"Much more needs to be done to stop so many falling through the cracks in the advice and guidance framework that the government and regulator have put in place."
- Stephen Lowe, group communications director at Just Group
8% of retirees who withdrew money from their pension before leaving full-time work say they regret it, according to research from Just Group.
The survey of 1,050 retired over 55s found that nearly three in 10 (28%) had withdrawn pension cash between the age of 55 and when they finished working full time, either as a lump sum (tax-free or not) or via income drawdown.
Nearly half (49%) of this group said that they had not received any advice or guidance prior to making the decision to withdraw from their pension pot before retiring from full-time work. A little over a quarter (27%) spoke with a regulated financial adviser before deciding to dip into their pension.
It follows the FCA’s latest Retirement Income market survey which signalled that over a third (37%) of people who entered drawdown in the 12 months to March 2023 did not seek or use any advice and the number of people entering drawdown without advice or guidance rose by 16% between the 12 months to March 2022 and the 12 months to March 2023.
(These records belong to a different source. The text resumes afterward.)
Estimates, from a fitted model

ML-estimated incompressibility [GPa]
Ti2La2O5Te2 = 63
Ir3Ti5 = 210
cubic Al2Cu3Ge3O12 (space group #230) = 160
Pb0.9Cd0.1Te = 41
WYbNa4O4F5 = 67
Mn3Zn2O8 = 170
CuHfO3 = 130
YbF2 = 80
Bi0.15Sb1.85Te3 = 37
Ta3Te4 = 56
SrAs2F12 = 19
CuMgGe = 80
K2SeI6 = 14
SrCoRuRe = 90
CuTa2 = 200
Ni(ClO3)2 = 28
cubic CoCaO3 (space group #221) = 150
cubic In2ScB (space group #225) = 90
ZrCl0.1Br2.77 = 17
BiAlSO6 = 100
Cu2Ni0.7Ba0.3O4 = 130
Fe12Mg2Ba2S22 = 47
Ir2Mn2O7 = 240
Br2O5 = 17
monoclinic V2HfBaO8 (space group #12) = 56
FeCuTe2ClO6 = 46
Sb5S6 = 25
Ti2AlC0.86N0.14 = 150
Mn1.88Fe0.12C = 170
Ag2Ti3Rb6I20 = 13
GdPd3B0.14In0.21 = 140
Tl3P = 26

For those purchasing annuities, more than half (57%) of those who purchased an annuity in the 12 months to March 2023 did not use any advice or guidance, compared to 41% in the 12 months to March 2022.
Only one in 10 pension dippers used Pension Wise, either through a telephone appointment or face-to-face, raising questions about the effectiveness of the ‘stronger nudge’ initiatives introduced in 2022, and the impact of revised wake-up packs, to meet the government’s stated ambition of making guidance ‘the norm’.
Stephen Lowe, group communications director at Just Group, said: “It's alarming that a significant portion of retirees are diving into their pension before leaving full-time work without the benefit of any financial advice or guidance.
"The cost-of-living crisis, rising rent prices and hiked interest rates have all put a significant strain on household finances over the past few years, and for many, pension cash has been a valuable financial resource to fall back on, particularly for those who have faced health problems or redundancy prior to retiring.
“For some pre-retirees, tapping into their pension pot before retiring from full-time work may be a sound decision, but it’s inevitable that without advice and guidance some people will make decisions they’ll come to regret. Much more needs to be done to stop so many falling through the cracks in the advice and guidance framework that the government and regulator have put in place."